Email from San Francisco Symphony last night touts a partnership with.....Uber. "Ride with Uber and support the Symphony at the same time!" says the subject line.
I. Don't. Think. So.
SFS might not realize that Uber is widely detested, considered anti-labor (remember, they tried to pretend that their drivers aren't employees), and considered a very bad symbol of the so-called "sharing" economy.
As an organization whose major assets are the unionized musicians, in a city known for its leftist politics, the orchestra might want to think about who they might attract and who they might drive away with this so-called partnership.

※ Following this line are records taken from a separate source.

First-principles data

Task: estimate the SevenNet-0 (machine-learned potential) result for CaAg2S2 (space group P-3m1).
Answer: compression modulus 57 GPa

Q: What does MACE-MPA-0 (machine-learned potential) give for GaAlTl$_{2}$Se$_{4}$ (space group No. 121) (remark: doubtful: the cell and its end members may not have kept one structure)?
A: The E$_{mix}$ (ref. TlGaSe$_{2}$ and TlAlSe$_{2}$, both I4/mcm) is 2.310 meV per atom.

Task: estimate the SOGGA result for Cl substituting for Te in Cu2AlTeSe2 (space group Cm) (1 in 6) (remark: doubtful: it includes the strain energy of another functional's geometry).
Answer: substitutional energy -0.90 eV

Task: estimate the DFT (PBEsol) result for SrRhAs (space group P63/mmc).
Answer: single-crystal elastic constant C33 87.49 GPa, single-crystal elastic constant C44 27.99 GPa, Poisson's ratio (Hill) 0.354, longitudinal wave speed c$_{L}$ in a polycrystal 4.214 km s⁻¹, transverse wave speed c$_{T}$ in a polycrystalline solid 2.005 km s⁻¹ and Debye temperature from elastic constants 237.8 K

Task: estimate the r²SCAN+SOC result for a (11$\bar{2}$0)-oriented surface of Ga$_{6}$PdPtBa$_{2}$ (space group No. 166) (film 13.1 angstroms in thickness) (remark: doubtful: the cells may differ in a second way, such as a distortion that only some of them made, so their differences needn't come from the stated change).
Answer: DOS within ~0.2 eV of E$_{F}$ 0.306 states/eV per atom

Q: What does DFT (r2SCAN) give for Ga$_{2}$Cu$_{2}$NiPdZr$_{2}$ (space group No. 115)?
A: The DOS within ~0.4 eV of E$_{F}$ is 0.391 states/eV per atom.

Q: What does PET-OMat-S (machine-learned potential) give for CoMnVSi (space group No. 216)?
A: The compression modulus is 217 GPa.

Task: estimate the DFT (PBEsol) result for Ba$_{3}$As$_{2}$O$_{2}$Se$_{6}$ (space group No. 164).
Answer: atomic volume 27.8 Å³/atom

Q: What does DFT (r2SCAN) give for a (100)-oriented surface of IrSbS (space group No. 29) (film 9.0 angstroms in thickness)?
A: The E$_{vac}$ − E$_{CBM}$ is 4.70 eV.

Task: estimate the DFT (r2SCAN) result for a (010)-oriented surface of Hg$_{4}$CdSeTe$_{4}$ (space group No. 44) (film 4.6 angstroms in thickness).
Answer: computed minimum direct band gap 1.235 eV

Task: estimate the BEEF-vdW result for Ir replacing Co (Ir$_{\mathrm{Co}}$) in Al$_{3}$CoTi$_{4}$ (space group No. 8) (sublattice concentration 1/5) (remark: doubtful: it includes the strain energy of another functional's geometry).
Answer: substitutional energy -1.13 eV

Q: What does BEEF-vdW give for Ge replacing P (Ge$_{\mathrm{P}}$) (next to 4 Al) in Al$_{3}$In$_{3}$P$_{2}$As$_{4}$ (space group No. 156) (sublattice concentration 1/6) (remark: doubtful: the moment doesn't fit the electron count, so bands are partly filled on this k-mesh)?
A: The computed maximum bandgap in the neighbourhood of the Fermi energy is 0.701 eV and the computed HOMO-LUMO energy gap ΔE$_{HL}$ is 0.000 eV.

Task: estimate the DFT (PBEsol) result for Sn replacing Pb (Sn$_{\mathrm{Pb}}$) in PbNa$_{2}$I$_{4}$ (space group No. 65) (Sn doping level: 25%).
Answer: computed maximum bandgap in the neighbourhood of the Fermi energy 2.400 eV and computed HOMO-LUMO energy gap ΔE$_{HL}$ 2.400 eV

Q: What does DFT (r2SCAN) give for IrTiSi (space group No. 189)?
A: The atomic volume is 14.5 Å³/atom.

Q: What does AM05 give for ZnSe (space group No. 136)?
A: The photon energy at which the absorption coefficient reaches 10 μm⁻¹ is 2.955 eV, the refractive index at 193 nm is 2.231 and the imaginary refractive index (193 nm) is 2.166.
Experiment gives ZnSe (F-43m) a refractive index of 2.61 (at 600 nm, CVD material).

Q: What does BEEF-vdW give for a neutral vacancy on the Ta sublattice (V$_{\mathrm{Ta}}$) in NbTaTi$_{2}$C$_{4}$ (space group No. 166) (supercell size: 32 atoms, reference: pure elements) (remark: doubtful: it includes the strain energy of another functional's geometry)?
A: The ΔE$_{f}$ is 6.28 eV.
Simulation summary

| compound | system | method | remark | Hirshfeld spin population on each methoxy ligand |
|---|---|---|---|---|
| gaseous Zr(vinyl)(OMe)3⁻ | doublet, anion of: trimethoxo(vinyl)zirconium | ωB97X-D3(BJ) | the ion is at best metastable | 0.04 |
{"formula": "trigonal Sn₂GeTe₃", "sg": "P-3m1, #164", "xc": "PET-OMAD-S (machine-learned potential)", "cell volume per atom [Å³ per atom]": 29.1}
{"formula": "tetragonal TiRh", "case": "under biaxial strain of +1.2% in the (001) plane", "xc": "SevenNet-0 (machine-learned potential)", "cell volume per atom [Å³ per atom]": 15.1, "expt.": "unstrained TiRh (P4/mmm): volume 14.95 Å³/atom (diffraction)"}
{"formula": "tetragonal GeSb₂Te₄", "sg": "I-4m2, #119", "xc": "PBEsol", "cell volume per atom [Å³ per atom]": 30.5}
{"formula": "3R-MoS2", "sg": "R3m", "xc": "optB88-vdW", "cell volume per atom [Å³ per atom]": 18.1, "expt.": "volume 17.61 Å³/atom (diffraction)"}
{"formula": "SnGe7", "sg": "P3m1", "xc": "PBE", "cell volume per atom [Å³ per atom]": 25.6}
{"formula": "tetragonal BiScO₃", "sg": "P4mm, #99", "case": "at a pressure of 4 GPa", "xc": "PBEsol", "cell volume per atom [Å³ per atom]": 13.7, "expt.": "BiScO3 (C2) at ambient pressure: volume 13.73 Å³/atom (diffraction)"}
{"formula": "monoclinic SnTiReTe₆", "sg": "Cm, #8", "xc": "PBE", "cell volume per atom [Å³ per atom]": 30.8}
{"formula": "monoclinic NiZnGa₄", "sg": "C2/m, #12", "case": "under biaxial strain of -2.25% in the (001) plane", "xc": "PBEsol", "cell volume per atom [Å³ per atom]": 15.9}
{"formula": "body-centered cubic Mo", "case": "at a pressure of 6 GPa", "xc": "PBEsol", "cell volume per atom [Å³ per atom]": 15.0, "expt.": "Mo (Im-3m) at ambient pressure: volume 15.57 Å³/atom (diffraction)"}
{"formula": "orthorhombic Ag₂FBr", "sg": "Amm2, #38", "case": "at a pressure of 8 GPa", "xc": "AM05", "cell volume per atom [Å³ per atom]": 16.7}
{"formula": "monoclinic DyFe₆Ni₆B₆", "sg": "C2/m, #12", "xc": "PBE", "cell volume per atom [Å³ per atom]": 10.1}
{"formula": "monoclinic Zn₂VAsO₇", "sg": "C2/m, #12", "case": "ordering with C2/m symmetry, 100% of pairs unlike", "xc": "PBEsol", "cell volume per atom [Å³ per atom]": 12.0}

I'm certainly not going to touch it. I get to SFS from the east bay using a combination of car, AC Transit bus, and/or BART, and it's going to stay that way.
4 comments:
https://twitter.com/billmon1/status/651968916256890880
Ahahaha! I get to call Godwin on you.
Clickable version of that link, since Blogger is too stupid to make it clickable:
https://twitter.com/billmon1/status/651968916256890880
Not that I don't agree with the controversial nature of Uber's labor practices, but are they any more detested (or detestable) than your typical corporate sponsors, like banks and airlines? On the former, are their business practices really worse than corporate behemoths that pay close to no taxes and arguably played the single biggest part in the country's worst economic crisis since the Great Depession? I could imagine SF might be a bit different, but I assure you Uber would be a lot less widely detested in New York than, say, Bank of America or United Airlines...which is not to suggest it doesn't matter, but rather that the problem may be a lot more systemic about funding the arts generally.
Probably not more detestable, no: because they're new, with a newish business model, Uber doesn't blend into the sinkhole of corporate horror as well as banks and airlines.
As you note, the banks can bring down an economy, but Uber can't.